• **Exercise objective**
Locate the line that contains "Ni2Ga3 (P3m1)" in the entries below, then repeat it and every following line through the line that contains "F-43m, no. 216", exactly, and no others.

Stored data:
—————

Crystal & Symmetry & Case & Theory & Remark & Result & measured \\
\hline
ordered RuGe0.5Si0.5 & P2_1, No. 4 & uniaxial strain ∥ [010]: +0.75% & PET-OMat-S (machine-learned potential) & - & V/N 14.0 Å3/atom & - \\
MgCdSn2O6 & R3, No. 146 & uniaxial strain ∥ [1-100]: +1% & MACE-MPA-0 (machine-learned potential) & - & V/N 12.6 Å3/atom & - \\
wurtzite silicon carbide & - & B4-type starting model & LAK & doubtful: it includes the strain energy of another functional's geometry & enthalpy of formation -0.30 eV per atom & SiC (3C, F-43m): formation enthalpy -62.7 kJ/mol (298 K) \\
PtNiGeSi & P4mm & +1.5% biaxial strain in the (010) plane & GGA-PBE & - & V/N 14.3 Å3/atom & - \\
BiAsSe2Te & R3m & - & PET-MAD-S 1.6+D3(BJ) (machine-learned potential) & - & Hill shear modulus 20.54 GPa; Young's modulus (Voigt–Reuss–Hill average) 51.81 GPa; C11 77.24 GPa; C12 23.51 GPa; C13 23.18 GPa; C33 43.36 GPa & - \\
ordered Mg0.6Zn0.4O & Immm, No. 71 & - & GGA-PBE & - & Hill shear modulus 85.55 GPa; Young's modulus (Voigt–Reuss–Hill average) 216.8 GPa & - \\
Na2H2OS & Pm, No. 6 & uniaxial strain ∥ [001]: +1.6% & LDA & - & elastic strain energy 0.198 meV atom⁻¹; uniaxial stress (tension positive) 0.329 GPa & - \\
berlinite (aluminium phosphate) & P3_121, No. 152 & -2.4% (11-20) biaxial strain & r²SCAN & - & elastic strain energy 5.043 meV atom⁻¹; ⟨σ∥⟩ (tension positive) -2.225 GPa & - \\
fluorite-type cobalt disilicide & Fm-3m, No. 225 & (001) biaxial strain, ε∥ = +1.6%, ε⊥ = 0 & GFN1-xTB (tight binding) & without LO-TO splitting & highest-frequency Γ mode without LO–TO splitting 310 cm-1 & - \\
KBi2 & Fd-3m, No. 227 & - & r²SCAN & - & bulk elastic modulus 32 GPa & - \\
In3Ag5O4 & C2/m, No. 12 & - & MACE-MPA-0 (machine-learned potential) & - & Hill shear modulus 7.78 GPa; Young's modulus (Voigt–Reuss–Hill average) 21.82 GPa; ν_VRH 0.403; longitudinal acoustic velocity (polycrystalline average) 2.672 km s⁻¹; transverse acoustic velocity vT in polycrystalline form 1.079 km s⁻¹; θD from the mean sound velocity 134.9 K & - \\
wurtzite InN & P63mc & +1.5% biaxial strain in the (0001) plane & GGA-PBE & - & perpendicular strain ε⊥ along the (0001) normal -1.118 % & - \\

First-principles data

intermetallic Hf2RuBi2 (I4/mmm)
functional: r2SCAN
formation energy: -0.36 eV per atom

Ni2Ga3 (P3m1)
functional: r2SCAN
formation energy: -0.37 eV per atom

Crystal  Symmetry  System  Theory  Remark  Cell volume per atom [Å³/atom]  observed
Sn3Si5GeC3  Cm  -3% biaxial strain in the (001) plane  r2SCAN  -  17.4  -
Hf2Zr2Al3  P6/mmm, no. 191  -  r2SCAN  -  19.4  -
alpha-LiGaO2  R-3m  -  SevenNet-l3i5 (machine-learned potential)  -  9.2  LiGaO2 (Pna21): volume = 10.75 Å³/atom (diffraction)
Ti3TaIn2  P4/mmm  at 7.5 GPa  HSE06  -  17.5  -
ZnTe  P6422  -1.6% uniaxial strain along [1-100]  bond-order (force field)  doubtful: it relaxed to a cell whose proportions differ from the given one's by over 8%  24.5  unstrained ZnTe (F-43m): volume = 28.22 Å³/atom (diffraction)
chalcopyrite CuAlSe2  I-42d  -2% biaxial strain in the (100) plane  PBEsol  -  20.9  unstrained CuAlSe2 (I-42d): volume = 21.54 Å³/atom (diffraction)
GaIn4N5  Imm2  -  HSE06  -  14.6  -
CsKHgTe  F-43m, no. 216  -  AM05  -  38.9  -
Na2GeN2  I4/mmm, no. 139  biaxially strained by -1.5% in the (100) plane  SOGGA  -  15.7  -
Sc6AlN7  Immm  -0.8% biaxial strain in the (001) plane  HSE06  -  10.8  -
Hf3ZrSn2  P-4m2, no. 115  biaxially strained by -1.5% in the (001) plane  PET-OMat-S (machine-learned potential)  -  22.4  -
Mo8FeW  P-1, no. 2  -  BEEF-vdW  not the ground state  15.6  -
In3GaAs2Sb2  Cm  -  PET-OMat-S+D3(BJ) (machine-learned potential)  -  30.2  -
CrAs2  P-6m2, no. 187  -  MACE-MPA-0 (machine-learned potential)  doubtful: it relaxed to a cell whose proportions differ from the given one's by over 8%  16.5  -
AgCuS  Cmcm, no. 63  -  HSE06  -  19.2  volume = 18.00 Å³/atom (diffraction)
HfZr2N  C2, no. 5  -  PET-OMat-S (machine-learned potential)  -  18.0  -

Calculated properties

* beryllium fluoride (BeF$_{2}$) (P1, triclinic): r²SCAN+rVV10 static k value 2.6
* LaBiO$_{2}$Br$_{2}$ (P2$_{1}$/m, monoclinic): r²SCAN+D4 static k value 19.3
* KAuSe (Pmma): r²SCAN+rVV10 static k value 9.0
* Pb$_{2}$IF$_{3}$ (P4/nmm, tetragonal): r²SCAN+rVV10 static k value 37.9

1. CaAu2AgAl2 (space group P-3m1), (11-20) surface, 4.4 Å film: r²SCAN+SOC (remark: doubtful) N(E) within ~0.2 eV of E_F 0.598 states/eV per atom
2. Nb3CN2 (space group P-62m, no. 189): N12 N(E) within ~0.2 eV of E_F 0.465 states/eV per atom
3. rhombohedral BiBaO3(10-10), 5.3 Å film: r²SCAN+SOC N(E) within ~0.2 eV of E_F 0.420 states/eV per atom
4. Ni2ZrSc(110) (space group Fm-3m, no. 225), 4.5 Å film: GAM N(E) within ~0.2 eV of E_F 0.999 states/eV per atom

- Fe2TeSe (space group R-3m, #166), (11-20) face, d_slab = 7.3 Å: DFT-PBEsol (remark: doubtful) specific surface energy 0.85 J/m^2
- Fe3NiB2 (space group Fmm2, #42), (1 1 0) face, d_slab = 3.6 Å: DFT-PBEsol D(E) averaged from about 0.2 eV below to about 0.2 eV above E_F 0.716 states/eV per atom, spin polarization near the Fermi level -35.56 %, largest on-site spin moment 2.456 μ_B
- CuSnS2 (space group P4mm, #99), sheet, 5L: rev-vdW-DF2 D(E) averaged from about 0.2 eV below to about 0.2 eV above E_F 0.325 states/eV per atom
- In2AsSb (space group P-4m2), Sn substituting for As, 1 in 8: PET-OMat-S (machine-learned potential) substitution energy E_sub 0.85 eV
- RuGe (space group Pm-3m, #221), neutral O_i, 32-atom host supercell: DFT-r2SCAN largest host-atom relaxation distance 0.361 Å
- Mg2ZnO3 (space group Immm, #71), +1.5% biaxial strain in the (001) plane ({110} of the parent cubic lattice): DFT-PBEsol unit-cell edge length a 3.041 Å, unit cell dimension b 4.292 Å, c lattice constant 8.895 Å
- PbCdTe2, neutral Te_Cd in a sheet, 36-atom host supercell: DFT-r2SCAN (remark: doubtful: the moment doesn't fit the electron count, so bands are partly filled on this k-mesh) total magnetization of the cell 1 μ_B, largest on-site spin moment 0.142 μ_B
- LiZnSb (space group P63mc), (11-20) surface, 6.5 Å film: HSE06@PBE calculated bandgap energy 0.75 eV
- In3GaSe4 (space group P3m1, #156), neutral V_In (site 1 of 3), relative to the pure elements, supercell of 32 atoms: r²SCAN+D3(BJ) (remark: doubtful: it includes the strain energy of another functional's geometry) E_form 3.01 eV
- Sr2CaHg3 (space group P-3m1, #164): DFT (LDA) D(E) averaged from about 0.4 eV below to about 0.4 eV above E_F 0.641 states/eV per atom
- Si5C3Ge2 (space group Cm, #8), Ga_Si (site 5 of 5), 10% Ga substitution: DFT-r2SCAN D(E) averaged from about 0.4 eV below to about 0.4 eV above E_F 0.107 states/eV per atom
- InGaNSb (space group R3m, #160), (11-20) face, d_slab = 5.8 Å: DFT-PBEsol (remark: doubtful) work function Φ 4.68 eV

—————

• **Solution below**
Ni2Ga3 (P3m1)
functional: r2SCAN
formation energy: -0.37 eV per atom

Crystal  Symmetry  System  Theory  Remark  Cell volume per atom [Å³/atom]  observed
Sn3Si5GeC3  Cm  -3% biaxial strain in the (001) plane  r2SCAN  -  17.4  -
Hf2Zr2Al3  P6/mmm, no. 191  -  r2SCAN  -  19.4  -
alpha-LiGaO2  R-3m  -  SevenNet-l3i5 (machine-learned potential)  -  9.2  LiGaO2 (Pna21): volume = 10.75 Å³/atom (diffraction)
Ti3TaIn2  P4/mmm  at 7.5 GPa  HSE06  -  17.5  -
ZnTe  P6422  -1.6% uniaxial strain along [1-100]  bond-order (force field)  doubtful: it relaxed to a cell whose proportions differ from the given one's by over 8%  24.5  unstrained ZnTe (F-43m): volume = 28.22 Å³/atom (diffraction)
chalcopyrite CuAlSe2  I-42d  -2% biaxial strain in the (100) plane  PBEsol  -  20.9  unstrained CuAlSe2 (I-42d): volume = 21.54 Å³/atom (diffraction)
GaIn4N5  Imm2  -  HSE06  -  14.6  -
CsKHgTe  F-43m, no. 216  -  AM05  -  38.9  -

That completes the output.